AIM OF THE TASK:
In one to three sentences, explain what goes wrong in vector attribute data handling according to the title of the winGRASS 7.8.1dev defect ticket below, including the operations it gives as cases.

TEXT SECTION:
########################################

Opened 11 months ago

Last modified 6 months ago

#3925 new defect

winGRASS 7.8.1dev: 'charmap' codec can't decode byte 0x9d - issue in vector attribute data handling (e.g. opening attribute table, v.report, etc)

Reported by: hellik Owned by: grass-dev@…
Priority: major Milestone: 7.8.3
Component: Vector Version: git-releasebranch78
Keywords: python3, py3, wingrass Cc:
CPU: x86-64 Platform: MSWindows

Description

tested with

GRASS Version: 7.8.1dev                                                         
Code revision: d1c4ad132                                                        
Build date: 2019-10-22                                                          
Build platform: x86_64-w64-mingw32                                              
GDAL: 2.4.1                                                                     
PROJ: 5.2.0                                                                     
GEOS: 3.8.0                                                                     
SQLite: 3.29.0                                                                  
Python: 3.7.0                                                                   
wxPython: 4.0.3                                                                 
Platform: Windows-10-10.0.18362-SP0 (OSGeo4W) 

downloaded data from geonames.org and imported data by v.in.geonames

v.report map=at_out@data option=coor                                            
Traceback (most recent call last):
  File "C:\OSGEO4~1\apps\grass\grass78/scripts/v.report.py",
line 226, in <module>
    main()
  File "C:\OSGEO4~1\apps\grass\grass78/scripts/v.report.py",
line 108, in main
    cols = decode(line).rstrip('\r\n').split('|')
  File "C:\OSGEO4~1\apps\grass\grass78\etc\python\grass\scri
pt\utils.py", line 193, in decode
    return bytes_.decode(enc)
  File "C:\OSGEO4~1\apps\Python37\lib\encodings\cp1252.py",
line 15, in decode
    return
codecs.charmap_decode(input,errors,decoding_table)

########################################

DATASET EXCERPT:

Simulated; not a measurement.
{"material": "R-3m BaGeF₆(10-10) on I4/mmm Na₄OI₂(001)", "family": "junctions of semiconductors and insulators", "design": {"substrate": "Na4OI2", "film": "BaGeF6", "fit": 1}, "method": "One abrupt interface between two stoichiometric slabs in vacuum, at 0 K, with the film strained to the substrate. Indices are on the axes of each space group's standard setting. Each crystal was relaxed beforehand in r²SCAN+rVV10 in VASP. The learned potential PET-MAD ranked its faces and endings, and with D3 chose the arrangement, and but for magnetic metals and some other magnets set the film's thinning and inner displacements and each slab's far face, which DFT holds as they are. r²SCAN+rVV10 in our DFT code (PAW, 480 eV, dipole correction) relaxed up to 6 Å on each side of the interface, and the same atoms of each slab alone, for up to three pairs of endings. The values are those of the pair with the highest work of separation less the cost of its two cuts, which is the potential's less what the bare slabs gain in DFT. Band edges are those of the unstrained bulk crystals in HSE06, plus any spin–orbit shift from r²SCAN in VASP, lined up by the atoms' potentials in each slab's middle, and followed to the interface along any field there.", "check_against_measurements": {"summary": "The valence offsets were compared with published measurements on 103 pairs, whatever face was measured, and the conduction offsets on 40, many of them derived from measured gaps. They were 0.91 and 0.93 eV off (root mean square). Half of the valence offsets were within 0.38 eV, but 19 missed by over 1 eV, and the worst by 3.9 eV. Sorted afterwards, those with a face that is said to be made neutral by a partly filled plane, or with a warning of a field, did no better than predicting no change, and those with a gap of over 6 eV were about 1.2 eV off. The work and the dipole are unchecked. About a fifth of the library was added after this comparison: most of its magnets, ordered alloys and semimetals, every crystal of over 24 atoms, and those with Pr, Nd or a noble gas.", "properties": {"valence offset": {"bar": "missed, with a mean error in a change of 0.92 eV, against a bar of 0.35 and 1.76 for predicting no change", "least_change_taken_as_resolved": "0.95 eV"}, "conduction offset": {"bar": "missed, with a mean error in a change of 0.70 eV, against a bar of 0.35 and 1.42 for predicting no change", "least_change_taken_as_resolved": "0.95 eV"}}}, "known_limit": "Our DFT code often warns that a k-mesh, which is shifted off Γ, lacks the crystal's symmetry. For 107 bulk crystals with that warning, the HSE06 gaps were within 0.1 eV of VASP's. Its effect on the slabs is untested.", "warnings": ["Nothing tests how far the two crystals would react in time, or whether this interface could be grown. Other faces, endings or oxygen contents can give very different values."], "caution": "Some of these results are doubtful; see the notes after them.", "substrate": {"formula": "Na4OI2", "space_group": "I4/mmm", "lattice_lengths_A": [4.601, 4.601, 15.753], "face": "(001)", "cells_in_the_ending": 1, "outer_planes_before_relaxing": "NaI, Na₂O at 2.4 Å", "on_the_relaxed_bare_face": "each element's outermost atom lies at a depth of 0.0 Å for I, 0.2 Å for Na and 2.4 Å for O", "hse06_gap_eV": 3.72, "r2scan_rvv10_gap_without_spin_orbit_coupling_eV": 3.06, "spin_orbit_coupling_included": true, "bare_ionisation_energy_eV": 5.36, "bare_electron_affinity_eV": 1.63}, "film": {"formula": "BaGeF6", "space_group": "R-3m", "lattice_lengths_A": [7.271, 7.271, 7.058], "face": "(10-10)", "cells_in_the_ending": 1, "outer_planes_before_relaxing": "F, F₂ at 0.7 Å, BaGe at 1.4 Å, F₃ at 2.1 Å (the cut goes through a plane of F₃, and leaves it partly filled, with F)", "on_the_relaxed_bare_face": "each element's outermost atom lies at a depth of 0.0 Å for F, 1.3 Å for Ge and 1.5 Å for Ba", "note": "The lattice lengths are the unstrained crystal's, and the bare levels the strained film's.", "hse06_gap_eV": 8.56, "r2scan_rvv10_gap_without_spin_orbit_coupling_eV": 7.0, "spin_orbit_coupling_included": true, "bare_ionisation_energy_eV": 10.71, "bare_electron_affinity_eV": 2.16}, "fit": "2 cells of BaGeF₆(10-10) on 5 of Na₄OI₂(001), with [1-21-3] along [2-10], in 105.9 Å² and 249 atoms; the film is strained by +3.1% and +0.1% in the plane and −0.4% along its normal", "values": {"valence_offset_eV": -5.37, "conduction_offset_eV": -0.54, "work_of_separation_J_per_m2": 0.19, "shortest_distance_across_A": 2.37, "interface_dipole_eV": -0.01, "alignment": "staggered (type II), with the lower conduction edge in BaGeF₆ and the higher valence edge in Na₄OI₂"}, "standard_errors": {}, "definitions": {"valence_offset_eV": "The film's valence edge less the substrate's.", "conduction_offset_eV": "The film's conduction edge less the substrate's.", "work_of_separation_J_per_m2": "The energy to part the interface into two relaxed slabs, with the film still strained.", "shortest_distance_across_A": "The shortest distance between an atom of the substrate and one of the film.", "interface_dipole_eV": "How far joining raises the film's levels against the substrate's, from where a common vacuum level puts them."}, "search": ["the learned potential PET-MAD, with D3's dispersion, relaxed 32 placings, and has a work of separation of 0.31 J/m² for this one", "Na₄OI₂ ends, before relaxing and in one cell of its face, in NaI, Na₂O at 2.4 Å", "BaGeF₆ ends, before relaxing and in one cell of its face, in F, F₂ at 0.7 Å, BaGe at 1.4 Å, F₃ at 2.1 Å (the cut goes through a plane of F₃, and leaves it partly filled, with F)"], "other_endings": [], "bonding": "shortest distance across 2.37 Å (F–Na, the film's atom first); contacts within 1.17 times their covalent radii and 0.7 Å of both atoms' shortest: F–Na 2.8 per nm² at 2.37–2.57 Å, Ba–I 1.9 per nm² at 3.63–3.83 Å", "structure": {"cell_A": [[4.601, 9.203, 0.0], [-9.203, 4.601, 0.0], [0.0, 0.0, 56.0]], "symbols": "I Na Na Na O Na I I Na Na Na O Na I I Na Na Na O Na I I Na Na Na O Na I I Na Na Na O Na I I Na Na Na O Na I I Na Na Na O Na I I Na Na Na O Na I I Na Na Na O Na I I Na Na Na O Na I I Na Na Na O Na I I Na Na Na O Na I I Na Na Na O Na I I Na Na Na O Na I I Na Na Na O Na I F F F Ba Ge F F F F F F Ba Ge F F F F F F Ba Ge F F F F F F Ba Ge F F F F F F Ba Ge F F F F F F Ba Ge F F F F F F Ba Ge F F F F F F Ba Ge F F F F F F Ba Ge F F F F F F Ba Ge F F F F F F Ba Ge F F F F F F Ba Ge F F F F F F Ba Ge F F F F F F Ba Ge F F F F F F Ba Ge F F F F F F Ba Ge F F F F F F Ba Ge F F F F F F Ba Ge F F F", "substrate_atoms": 105, "positions_from_the_learned_potential_A": [[-2.3, 6.9, 6.92], [-4.6, 4.6, 7.12], [-2.29, 4.61, 9.35], [-4.61, 6.9, 9.35], [-4.6, 4.6, 9.36], [-4.6, 4.6, 11.6], [-2.3, 6.9, 11.75], [-4.6, 4.6, 14.82], [-2.3, 6.9, 14.97], [-4.6, 6.9, 17.22], [-2.3, 4.6, 17.22], [-2.3, 6.9, 17.22], [-2.3, 6.9, 19.48], [-4.6, 4.6, 19.63], [-2.3, 6.9, 22.7], [-4.6, 4.6, 22.84], [-2.33, 4.6, 25.2], [-4.65, 6.89, 25.1], [-4.62, 4.56, 25.09], [0.08, 9.1, 27.56], [-2.61, 6.9, 27.49], [-2.3, 11.5, 6.92], [-4.6, 9.2, 7.12], [-2.29, 9.21, 9.35], [-4.61, 11.5, 9.35], [-4.6, 9.21, 9.36], [-4.6, 9.2, 11.6], [-2.3, 11.5, 11.75], [-4.6, 9.2, 14.82], [-2.3, 11.5, 14.97], [-4.6, 11.5, 17.22], [-2.3, 9.2, 17.22], [-2.3, 11.5, 17.22], [-2.3, 11.5, 19.48], [-4.6, 9.2, 19.63], [-2.3, 11.5, 22.7], [-4.6, 9.2, 22.84], [-2.29, 9.16, 25.13], [-4.56, 11.51, 25.07], [-4.6, 9.2, 25.02], [-4.81, 4.48, 27.42], [-2.3, 11.32, 27.35], [-6.9, 6.9, 6.92], [-4.6, 13.8, 7.12], [-6.9, 4.61, 9.35], [-0.01, 2.3, 9.35], [-9.2, 4.6, 9.36], [0.0, 0.0, 11.6], [-6.9, 6.9, 11.75], [0.0, 0.0, 14.82], [-6.9, 6.9, 14.97], [0.0, 2.3, 17.22], [-6.9, 4.6, 17.22], [-6.9, 6.9, 17.22], [-6.9, 6.9, 19.48], [0.0, 0.0, 19.63], [-6.9, 6.9, 22.7], [0.0, 0.0, 22.84], [-6.89, 4.6, 25.06], [-0.02, 2.34, 25.15], [-9.17, 4.63, 25.06], [-4.66, 9.21, 27.25], [-6.93, 7.03, 27.28], [2.3, 6.9, 6.92], [0.0, 4.6, 7.12], [-6.9, 9.21, 9.35], [-0.01, 6.9, 9.35], [0.0, 4.6, 9.36], [0.0, 4.6, 11.6], [2.3, 6.9, 11.75], [0.0, 4.6, 14.82], [2.3, 6.9, 14.97], [-0.0, 6.9, 17.22], [2.3, 4.6, 17.22], [2.3, 6.9, 17.22], [2.3, 6.9, 19.48], [0.0, 4.6, 19.63], [2.3, 6.9, 22.7], [0.0, 4.6, 22.84], [2.29, 4.63, 25.08], [0.01, 6.92, 25.13], [-0.03, 4.65, 25.1], [-8.98, 4.65, 27.33], [2.51, 6.97, 27.34], [-2.3, 2.3, 6.92], [0.0, 9.2, 7.12], [2.31, 9.21, 9.35], [-0.01, 11.5, 9.35], [0.0, 9.21, 9.36], [0.0, 9.2, 11.6], [-2.3, 2.3, 11.75], [0.0, 9.2, 14.82], [-2.3, 2.3, 14.97], [0.0, 11.5, 17.22], [2.3, 9.2, 17.22], [-2.3, 2.3, 17.22], [-2.3, 2.3, 19.48], [0.0, 9.2, 19.63], [-2.3, 2.3, 22.7], [0.0, 9.2, 22.84], [2.34, 9.22, 25.17], [0.01, 11.46, 25.18], [0.03, 9.17, 25.13], [0.02, 4.73, 27.45], [-2.26, 2.31, 27.56], [-0.69, 6.58, 49.08], [-3.26, 7.02, 48.39], [-4.79, 11.6, 48.41], [1.69, 7.35, 47.55], [-1.82, 6.2, 47.74], [-1.99, 2.33, 46.94], [-2.7, 12.23, 46.97], [-1.2, 7.75, 46.96], [-4.5, 2.75, 46.43], [0.92, 9.62, 46.43], [-2.81, 5.86, 46.21], [-2.01, 9.98, 45.58], [-3.09, 1.93, 45.62], [1.46, 7.24, 44.89], [-1.72, 1.07, 44.81], [-2.57, 3.45, 44.8], [-0.98, 7.81, 44.2], [-2.58, 12.32, 44.18], [0.4, 10.74, 44.26], [3.86, 8.11, 43.5], [0.4, 6.93, 43.46], [-2.01, 9.91, 42.82], [-5.14, 3.72, 42.73], [1.12, 8.43, 42.74], [-4.42, 10.54, 42.11], [-3.77, 8.12, 42.1], [-0.65, 6.64, 42.02], [0.39, 10.77, 41.38], [-3.06, 9.62, 41.38], [3.74, 7.99, 40.73], [-1.69, 8.7, 40.64], [-2.33, 11.11, 40.65], [1.34, 8.62, 40.02], [-4.92, 3.9, 40.01], [-4.1, 9.33, 39.93], [-0.76, 6.55, 39.29], [2.7, 7.7, 39.29], [0.29, 10.68, 38.64], [-2.84, 4.48, 38.55], [3.42, 9.19, 38.56], [-2.12, 11.3, 37.93], [-1.47, 8.89, 37.92], [1.65, 7.41, 37.84], [-1.91, 2.33, 37.2], [-0.75, 10.38, 37.2], [-0.86, 6.46, 36.55], [0.61, 9.47, 36.46], [-4.63, 2.68, 36.47], [-3.27, 7.08, 35.84], [-4.92, 11.57, 35.83], [-1.8, 10.09, 35.75], [1.53, 7.3, 35.16], [-1.91, 6.16, 35.12], [-1.9, 2.39, 34.23], [-2.85, 12.19, 34.32], [-1.24, 7.66, 34.33], [-4.4, 2.85, 33.73], [1.04, 9.69, 33.77], [-2.98, 5.84, 33.68], [-1.8, 10.01, 33.05], [-3.05, 1.98, 32.91], [1.15, 7.49, 32.29], [-1.67, 1.15, 32.06], [-2.49, 3.47, 32.04], [-1.22, 7.56, 31.24], [-2.63, 12.21, 31.32], [0.4, 10.77, 31.6], [3.7, 8.05, 31.11], [0.38, 6.78, 30.81], [-5.31, 3.95, 29.78], [0.8, 8.27, 29.88], [-7.91, 4.5, 29.44], [-7.6, 4.28, 49.08], [3.64, 9.33, 48.39], [-2.49, 4.69, 48.41], [-5.22, 5.05, 47.55],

########################################

ANSWER BOX:
The 'charmap' codec can't decode byte 0x9d. The title gives opening the attribute table and v.report as cases where this issue in vector attribute data handling occurs.